RTX 3050 - Order Now
Home / Blog / Tutorials / Real-Time Audio to Whisper: WebSocket Setup
Tutorials

Real-Time Audio to Whisper: WebSocket Setup

Build a real-time audio streaming pipeline to Whisper using WebSockets. Covers server setup, audio chunking, VAD integration, partial results, and low-latency transcription on GPU servers.

You Need Live Transcription, Not Batch Processing

Standard Whisper processes complete audio files — but you need live transcription from a microphone, phone call, or streaming source. The audio arrives continuously and the user expects to see words appear in near-real-time, not after the recording ends.
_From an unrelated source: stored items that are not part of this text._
DFT results

Crystal	Symmetry	System	Method	Energy of substitution [eV]
ZrNbSn₂S₈	Pm	indium-on-tin substitution (In_Sn) (site 2 of 2), 1 out of 8	HSE06+D3(BJ)	-0.3
MgScCu₂	Fm-3m	tin-on-magnesium substitution (Sn_Mg), 1 out of 8	PET-OMAD-S (machine-learned potential)	-0.9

| compound | symmetry | system | measured | functional | remark | theoretical smallest direct gap [eV] |
|---|---|---|---|---|---|---|
| MgSiO3 | - | (100) film, about 12 Å thick (on the ordered crystal's own axes) | - | HSEsol | - | 6.485 |
| tetragonal Pb₂Se₃Sn | No. 139 | (100) slab, 4.3 Å thick film | Pb2Se3Sn (alloy, Fm-3m): band gap = 0.1 eV (film, doped, 2 K, infrared Landau-level magneto-spectroscopy) | DFT-LDA | - | 1.321 |
| hexagonal MoSeTe | No. 186 | free-standing 2D crystal, 2L | - | HSE06@PBE | - | 1.312 |
| Si2GeSn | P3m1 | (11-20) surface, 6.2 Å film, hydrogen-capped | - | HSE06 hybrid DFT | - | 3.053 |
| monoclinic HgP₄ | No. 14 | (010) slab, 7.8 Å thick film | - | PBE0@PBE | - | 1.833 |
| monoclinic AsAuP₂Se₇ | No. 5 | free-standing 2D crystal, 2L | - | PBE+D3(BJ) | - | 0.255 |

Building this on a GPU server requires a WebSocket server that accepts audio chunks, buffers them intelligently, and feeds them to Whisper with minimal latency.

WebSocket Server Architecture

The server accepts raw PCM audio over a WebSocket connection, accumulates chunks, and sends transcription results back:

import asyncio
import websockets
import numpy as np
from faster_whisper import WhisperModel

model = WhisperModel("medium", device="cuda", compute_type="int8")

async def transcription_handler(websocket):
    audio_buffer = np.array([], dtype=np.float32)
    sample_rate = 16000
    chunk_duration = 3.0  # Process every 3 seconds of audio
    chunk_size = int(sample_rate * chunk_duration)

    async for message in websocket:
        # Receive raw PCM audio bytes
        audio_chunk = np.frombuffer(message, dtype=np.float32)
        audio_buffer = np.concatenate([audio_buffer, audio_chunk])

        if len(audio_buffer) >= chunk_size:
            # Transcribe the accumulated buffer
            segments, _ = model.transcribe(
                audio_buffer, language="en",
                vad_filter=True, beam_size=3
            )
            text = " ".join([s.text for s in segments])

            # Send result back to client
            await websocket.send(text)

            # Keep overlap for word boundary continuity
            overlap = int(sample_rate * 0.5)
            audio_buffer = audio_buffer[-overlap:]

async def main():
    async with websockets.serve(transcription_handler, "0.0.0.0", 8765):
        print("WebSocket Whisper server running on ws://0.0.0.0:8765")
        await asyncio.Future()  # Run forever

asyncio.run(main())

Voice Activity Detection for Smart Chunking

Instead of fixed-interval chunking, use VAD to detect when the speaker pauses and transcribe complete utterances:

import torch

# Load Silero VAD
vad_model, utils = torch.hub.load('snakers4/silero-vad', 'silero_vad')
(get_speech_timestamps, _, _, _, _) = utils

class VADChunker:
    def __init__(self, sample_rate=16000):
        self.sr = sample_rate
        self.buffer = np.array([], dtype=np.float32)
        self.silence_threshold_ms = 500
        self.min_speech_ms = 300

    def feed(self, audio_chunk):
        self.buffer = np.concatenate([self.buffer, audio_chunk])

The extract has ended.